The purpose of this guide is to help you get started using Reactor-based Java SDKs by understanding basic design patterns for the Reactor framework.The Project Reactor website has further documentation if you want to learn more.
Reactive Programming is a declarative programming paradigm in which program operation and control flow are described as a stream of events and data passing through a pipeline of operations. Each operation affects the data which flows downstream from it. Reactive Programming is a useful technique (through not the only technique) for event-driven asynchronous programming; for example it is an alternative to explicitly callback-based programming.
Imperative programming is the more common or "familiar" programming paradigm in which program operation and control flow are expressed by sequential commands which manipulate program state (variables). A simple imperative program in pseudocode is
If input data available, read into variable x
Do operation1 on variable x
Then do operation2 on variable y
Then do operation3 on variable z
And then print the result
Specifically, Reactive Programming is a declarative dataflow paradigm - the programmer must describe a directed acyclic graph (DAG) of operations which represents the logic of the program and the flow of data. A simple declarative dataflow representation of the above program in pseudocode is:
asynchronous data source => operation1 => operation2 => operation3 => print
How this differs from imperative programming, is that the coder is describing the high-level process of execution but letting the language implementation decide when and how to implement these operations. This is exemplified by the concept of back-pressure which is baked into some implementations of Reactive Programming. Back-pressure essentially rate-limits dataflow in a Reactive Stream based on what the recipient of the data can handle. An imperative implementation of back-pressure would require the programmer to describe a complicated flow-control process for each async operation to respond to events. In a declarative dataflow language with back-pressure, the programmer specifies the directed graph of pipelined operations while the language handles scheduling of operations at the implementation level.

# # #

Exercise tasks:
• 1. For each statement below, indicate with yes or no whether it agrees with the guide to Reactor-based Java SDKs, and quote the words of the guide that decide the matter.
(a) Reactive Programming is the only technique for event-driven asynchronous programming.
(b) Back-pressure limits the rate of dataflow according to what the recipient can handle.
(c) In a declarative dataflow language with back-pressure, the programmer handles the scheduling of operations at the implementation level.
• 2. Answer the following from the guide to Reactor-based Java SDKs.
(a) Which website offers further documentation?
(b) By what are program operation and control flow expressed in imperative programming?
(c) What kind of graph must the programmer describe in Reactive Programming?

# # #

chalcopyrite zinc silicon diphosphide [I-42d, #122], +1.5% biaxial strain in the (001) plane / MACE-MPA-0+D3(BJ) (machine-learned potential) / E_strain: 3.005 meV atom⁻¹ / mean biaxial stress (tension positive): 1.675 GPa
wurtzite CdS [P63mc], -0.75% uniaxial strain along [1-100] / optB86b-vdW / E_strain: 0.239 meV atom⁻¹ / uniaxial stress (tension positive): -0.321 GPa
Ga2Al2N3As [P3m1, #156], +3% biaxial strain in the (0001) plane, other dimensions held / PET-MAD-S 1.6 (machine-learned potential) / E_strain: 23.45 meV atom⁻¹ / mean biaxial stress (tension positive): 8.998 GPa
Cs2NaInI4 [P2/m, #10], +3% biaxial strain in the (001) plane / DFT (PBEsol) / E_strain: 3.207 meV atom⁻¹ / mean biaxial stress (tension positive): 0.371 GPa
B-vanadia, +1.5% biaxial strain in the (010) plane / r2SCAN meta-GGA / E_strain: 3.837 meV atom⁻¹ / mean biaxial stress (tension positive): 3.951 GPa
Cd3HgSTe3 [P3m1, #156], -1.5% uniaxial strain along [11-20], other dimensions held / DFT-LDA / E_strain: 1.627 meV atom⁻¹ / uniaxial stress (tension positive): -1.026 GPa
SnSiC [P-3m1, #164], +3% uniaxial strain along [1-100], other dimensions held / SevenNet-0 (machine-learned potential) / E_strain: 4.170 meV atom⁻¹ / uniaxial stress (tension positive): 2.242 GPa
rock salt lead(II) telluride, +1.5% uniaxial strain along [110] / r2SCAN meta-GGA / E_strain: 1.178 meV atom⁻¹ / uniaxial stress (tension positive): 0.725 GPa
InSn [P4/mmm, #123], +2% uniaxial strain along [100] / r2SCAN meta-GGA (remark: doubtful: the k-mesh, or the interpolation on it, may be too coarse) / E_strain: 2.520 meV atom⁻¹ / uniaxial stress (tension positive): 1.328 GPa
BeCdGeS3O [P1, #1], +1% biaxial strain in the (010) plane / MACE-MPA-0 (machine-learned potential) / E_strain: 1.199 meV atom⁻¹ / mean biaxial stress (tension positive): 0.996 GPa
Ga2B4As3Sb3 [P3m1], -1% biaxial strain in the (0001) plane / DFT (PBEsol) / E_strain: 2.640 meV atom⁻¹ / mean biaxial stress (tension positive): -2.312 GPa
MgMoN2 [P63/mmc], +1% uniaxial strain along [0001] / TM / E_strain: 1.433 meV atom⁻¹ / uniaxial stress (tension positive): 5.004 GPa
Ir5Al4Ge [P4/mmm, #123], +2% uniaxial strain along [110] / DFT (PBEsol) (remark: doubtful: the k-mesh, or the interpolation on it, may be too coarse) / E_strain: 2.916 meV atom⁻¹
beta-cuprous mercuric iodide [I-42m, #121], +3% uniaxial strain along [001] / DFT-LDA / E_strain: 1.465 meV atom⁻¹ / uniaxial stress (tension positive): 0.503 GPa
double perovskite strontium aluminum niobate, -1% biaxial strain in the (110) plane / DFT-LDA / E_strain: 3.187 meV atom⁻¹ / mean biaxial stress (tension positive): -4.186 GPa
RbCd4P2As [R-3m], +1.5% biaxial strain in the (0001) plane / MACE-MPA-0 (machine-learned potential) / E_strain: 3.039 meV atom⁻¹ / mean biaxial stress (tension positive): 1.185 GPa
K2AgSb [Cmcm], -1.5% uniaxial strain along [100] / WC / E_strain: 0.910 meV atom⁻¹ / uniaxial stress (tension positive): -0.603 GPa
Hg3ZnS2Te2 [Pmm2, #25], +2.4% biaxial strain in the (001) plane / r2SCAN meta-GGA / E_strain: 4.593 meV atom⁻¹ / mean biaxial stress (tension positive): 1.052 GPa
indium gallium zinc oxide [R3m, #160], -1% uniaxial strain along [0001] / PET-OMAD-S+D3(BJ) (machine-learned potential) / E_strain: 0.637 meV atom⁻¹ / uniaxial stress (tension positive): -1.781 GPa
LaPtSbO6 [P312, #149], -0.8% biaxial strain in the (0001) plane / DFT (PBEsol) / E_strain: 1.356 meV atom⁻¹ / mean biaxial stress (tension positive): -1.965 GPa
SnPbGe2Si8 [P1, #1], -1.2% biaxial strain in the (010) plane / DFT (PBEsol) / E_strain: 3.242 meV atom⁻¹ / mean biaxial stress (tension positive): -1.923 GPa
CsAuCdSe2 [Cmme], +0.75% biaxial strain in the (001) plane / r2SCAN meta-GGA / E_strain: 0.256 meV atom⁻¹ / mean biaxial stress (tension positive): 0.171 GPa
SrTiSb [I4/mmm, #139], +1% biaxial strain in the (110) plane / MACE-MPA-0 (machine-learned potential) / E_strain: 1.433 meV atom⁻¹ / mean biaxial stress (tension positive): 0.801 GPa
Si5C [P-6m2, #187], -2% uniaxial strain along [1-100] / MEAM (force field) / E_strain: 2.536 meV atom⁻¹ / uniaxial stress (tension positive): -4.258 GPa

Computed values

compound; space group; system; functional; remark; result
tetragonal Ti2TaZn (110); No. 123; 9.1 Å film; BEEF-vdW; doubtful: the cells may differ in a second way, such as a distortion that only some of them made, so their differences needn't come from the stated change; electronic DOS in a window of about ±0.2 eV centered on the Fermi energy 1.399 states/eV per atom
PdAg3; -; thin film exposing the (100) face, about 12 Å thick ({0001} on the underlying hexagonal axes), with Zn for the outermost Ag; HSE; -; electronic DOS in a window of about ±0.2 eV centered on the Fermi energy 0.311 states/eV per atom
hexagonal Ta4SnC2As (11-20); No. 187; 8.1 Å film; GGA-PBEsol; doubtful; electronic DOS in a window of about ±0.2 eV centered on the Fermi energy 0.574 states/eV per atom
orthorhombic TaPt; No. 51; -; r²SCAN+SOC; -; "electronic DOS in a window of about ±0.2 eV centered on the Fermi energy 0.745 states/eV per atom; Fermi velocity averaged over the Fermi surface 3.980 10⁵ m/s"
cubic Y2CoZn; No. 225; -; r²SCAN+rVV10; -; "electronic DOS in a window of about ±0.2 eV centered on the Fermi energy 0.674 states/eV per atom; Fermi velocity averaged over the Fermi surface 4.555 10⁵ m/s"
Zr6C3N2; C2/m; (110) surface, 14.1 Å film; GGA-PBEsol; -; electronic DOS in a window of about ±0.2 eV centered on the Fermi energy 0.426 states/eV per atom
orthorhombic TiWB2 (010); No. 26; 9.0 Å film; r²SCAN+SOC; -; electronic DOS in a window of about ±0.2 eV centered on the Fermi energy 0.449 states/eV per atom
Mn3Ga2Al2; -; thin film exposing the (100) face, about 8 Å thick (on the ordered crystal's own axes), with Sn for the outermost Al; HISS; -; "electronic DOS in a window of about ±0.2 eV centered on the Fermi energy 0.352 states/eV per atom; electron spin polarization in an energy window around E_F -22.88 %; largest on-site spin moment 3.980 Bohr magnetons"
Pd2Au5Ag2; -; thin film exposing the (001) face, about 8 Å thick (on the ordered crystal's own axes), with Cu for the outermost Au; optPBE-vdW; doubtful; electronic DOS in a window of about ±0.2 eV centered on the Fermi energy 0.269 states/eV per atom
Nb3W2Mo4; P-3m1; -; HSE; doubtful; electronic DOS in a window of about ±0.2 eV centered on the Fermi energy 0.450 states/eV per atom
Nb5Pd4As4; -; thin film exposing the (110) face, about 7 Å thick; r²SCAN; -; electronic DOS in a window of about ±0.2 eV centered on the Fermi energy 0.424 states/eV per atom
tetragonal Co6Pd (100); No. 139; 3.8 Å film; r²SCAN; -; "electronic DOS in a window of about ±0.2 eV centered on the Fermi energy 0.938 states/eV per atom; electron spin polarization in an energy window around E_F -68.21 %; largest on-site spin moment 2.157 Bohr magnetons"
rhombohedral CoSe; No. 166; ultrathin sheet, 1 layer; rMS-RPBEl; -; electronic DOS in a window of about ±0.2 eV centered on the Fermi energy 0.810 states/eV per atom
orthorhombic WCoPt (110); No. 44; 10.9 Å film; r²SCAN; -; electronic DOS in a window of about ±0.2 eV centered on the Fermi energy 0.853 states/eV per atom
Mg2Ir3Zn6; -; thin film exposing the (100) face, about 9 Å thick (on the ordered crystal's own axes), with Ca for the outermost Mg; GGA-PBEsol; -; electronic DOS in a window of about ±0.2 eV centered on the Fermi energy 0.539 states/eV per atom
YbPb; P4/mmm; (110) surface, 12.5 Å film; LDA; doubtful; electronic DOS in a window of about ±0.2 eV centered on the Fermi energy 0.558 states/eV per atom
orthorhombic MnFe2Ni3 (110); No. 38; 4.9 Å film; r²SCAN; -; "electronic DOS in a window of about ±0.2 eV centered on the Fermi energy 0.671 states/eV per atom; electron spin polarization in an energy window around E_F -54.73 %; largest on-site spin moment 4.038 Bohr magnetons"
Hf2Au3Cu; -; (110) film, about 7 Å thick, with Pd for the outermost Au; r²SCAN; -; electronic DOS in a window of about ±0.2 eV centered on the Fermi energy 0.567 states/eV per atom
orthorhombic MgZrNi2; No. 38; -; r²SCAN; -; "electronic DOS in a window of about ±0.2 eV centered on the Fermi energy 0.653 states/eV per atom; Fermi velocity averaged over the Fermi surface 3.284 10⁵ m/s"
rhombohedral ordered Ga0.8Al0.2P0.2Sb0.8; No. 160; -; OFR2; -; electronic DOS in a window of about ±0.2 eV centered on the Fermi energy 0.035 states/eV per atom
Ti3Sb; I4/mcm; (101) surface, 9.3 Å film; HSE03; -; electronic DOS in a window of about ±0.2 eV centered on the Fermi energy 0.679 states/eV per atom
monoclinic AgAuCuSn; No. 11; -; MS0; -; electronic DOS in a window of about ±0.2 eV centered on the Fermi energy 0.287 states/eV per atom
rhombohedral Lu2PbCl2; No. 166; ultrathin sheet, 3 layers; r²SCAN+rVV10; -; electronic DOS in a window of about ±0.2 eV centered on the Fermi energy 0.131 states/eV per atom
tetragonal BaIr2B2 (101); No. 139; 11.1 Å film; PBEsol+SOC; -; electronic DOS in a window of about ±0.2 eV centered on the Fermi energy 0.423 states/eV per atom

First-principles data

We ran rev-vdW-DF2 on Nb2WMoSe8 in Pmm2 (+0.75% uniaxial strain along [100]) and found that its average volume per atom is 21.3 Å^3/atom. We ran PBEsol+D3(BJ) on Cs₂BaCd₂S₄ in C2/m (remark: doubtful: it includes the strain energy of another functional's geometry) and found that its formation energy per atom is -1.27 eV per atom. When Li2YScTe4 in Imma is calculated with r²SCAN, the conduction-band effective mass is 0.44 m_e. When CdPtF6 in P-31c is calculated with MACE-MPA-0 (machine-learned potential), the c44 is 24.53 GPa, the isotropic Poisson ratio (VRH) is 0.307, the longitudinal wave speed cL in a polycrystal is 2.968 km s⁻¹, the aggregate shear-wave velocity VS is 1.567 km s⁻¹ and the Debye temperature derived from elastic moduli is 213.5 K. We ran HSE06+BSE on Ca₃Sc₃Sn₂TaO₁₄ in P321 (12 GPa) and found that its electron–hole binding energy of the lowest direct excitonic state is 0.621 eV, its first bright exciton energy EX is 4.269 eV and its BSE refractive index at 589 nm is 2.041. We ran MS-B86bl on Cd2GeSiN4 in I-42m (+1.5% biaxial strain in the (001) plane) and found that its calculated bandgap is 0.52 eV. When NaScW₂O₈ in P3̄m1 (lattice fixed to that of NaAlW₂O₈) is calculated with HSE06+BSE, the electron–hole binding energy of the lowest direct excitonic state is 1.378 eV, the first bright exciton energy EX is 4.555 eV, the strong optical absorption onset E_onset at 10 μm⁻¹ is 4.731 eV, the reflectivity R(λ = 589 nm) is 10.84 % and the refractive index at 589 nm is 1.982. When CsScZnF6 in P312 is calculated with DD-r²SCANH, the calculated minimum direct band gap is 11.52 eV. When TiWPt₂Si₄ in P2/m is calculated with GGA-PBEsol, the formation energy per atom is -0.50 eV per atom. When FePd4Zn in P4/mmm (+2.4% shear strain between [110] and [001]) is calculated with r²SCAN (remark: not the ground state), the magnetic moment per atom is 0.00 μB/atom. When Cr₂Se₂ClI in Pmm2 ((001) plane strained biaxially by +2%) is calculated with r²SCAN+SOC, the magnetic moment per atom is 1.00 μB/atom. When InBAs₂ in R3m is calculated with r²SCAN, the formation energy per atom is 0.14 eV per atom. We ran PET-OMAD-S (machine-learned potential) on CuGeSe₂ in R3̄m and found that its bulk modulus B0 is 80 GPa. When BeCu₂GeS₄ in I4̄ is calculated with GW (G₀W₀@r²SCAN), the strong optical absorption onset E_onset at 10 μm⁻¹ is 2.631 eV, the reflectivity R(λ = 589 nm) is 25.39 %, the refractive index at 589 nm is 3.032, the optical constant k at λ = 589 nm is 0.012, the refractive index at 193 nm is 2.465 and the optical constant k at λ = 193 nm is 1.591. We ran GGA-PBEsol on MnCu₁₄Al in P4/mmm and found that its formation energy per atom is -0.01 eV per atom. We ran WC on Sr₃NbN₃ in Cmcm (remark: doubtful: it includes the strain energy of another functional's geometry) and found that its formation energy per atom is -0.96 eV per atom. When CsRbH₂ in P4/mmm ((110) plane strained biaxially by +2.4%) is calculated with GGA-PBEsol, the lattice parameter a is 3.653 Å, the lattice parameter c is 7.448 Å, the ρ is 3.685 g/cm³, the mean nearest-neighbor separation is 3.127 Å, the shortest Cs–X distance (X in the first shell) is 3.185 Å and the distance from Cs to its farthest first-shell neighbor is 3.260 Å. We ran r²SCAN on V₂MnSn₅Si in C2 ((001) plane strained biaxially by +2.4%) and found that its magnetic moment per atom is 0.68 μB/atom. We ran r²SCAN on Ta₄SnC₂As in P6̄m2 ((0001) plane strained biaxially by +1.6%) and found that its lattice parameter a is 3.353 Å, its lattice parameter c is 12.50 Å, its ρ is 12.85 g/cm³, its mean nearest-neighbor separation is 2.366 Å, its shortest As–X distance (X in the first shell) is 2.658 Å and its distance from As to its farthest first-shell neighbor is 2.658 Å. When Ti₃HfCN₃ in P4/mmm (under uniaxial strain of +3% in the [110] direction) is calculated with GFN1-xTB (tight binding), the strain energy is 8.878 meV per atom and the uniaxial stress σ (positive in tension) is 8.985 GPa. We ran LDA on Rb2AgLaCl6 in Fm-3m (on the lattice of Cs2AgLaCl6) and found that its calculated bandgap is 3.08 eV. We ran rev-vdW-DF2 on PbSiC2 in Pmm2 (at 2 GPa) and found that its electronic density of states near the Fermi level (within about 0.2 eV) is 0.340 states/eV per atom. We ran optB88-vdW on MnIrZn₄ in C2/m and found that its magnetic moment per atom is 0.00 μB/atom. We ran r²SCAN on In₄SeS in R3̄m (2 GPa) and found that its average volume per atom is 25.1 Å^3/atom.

# # #

Answers given:
• 1.
(a) No: "a useful technique (through not the only technique) for event-driven asynchronous programming"
(b) Yes: "Back-pressure essentially rate-limits dataflow in a Reactive Stream based on what the recipient of the data can handle."
(c) No: "the language handles scheduling of operations at the implementation level"

• 2.
(a) The Project Reactor website.
(b) Sequential commands which manipulate program state (variables).
(c) A directed acyclic graph (DAG) of operations.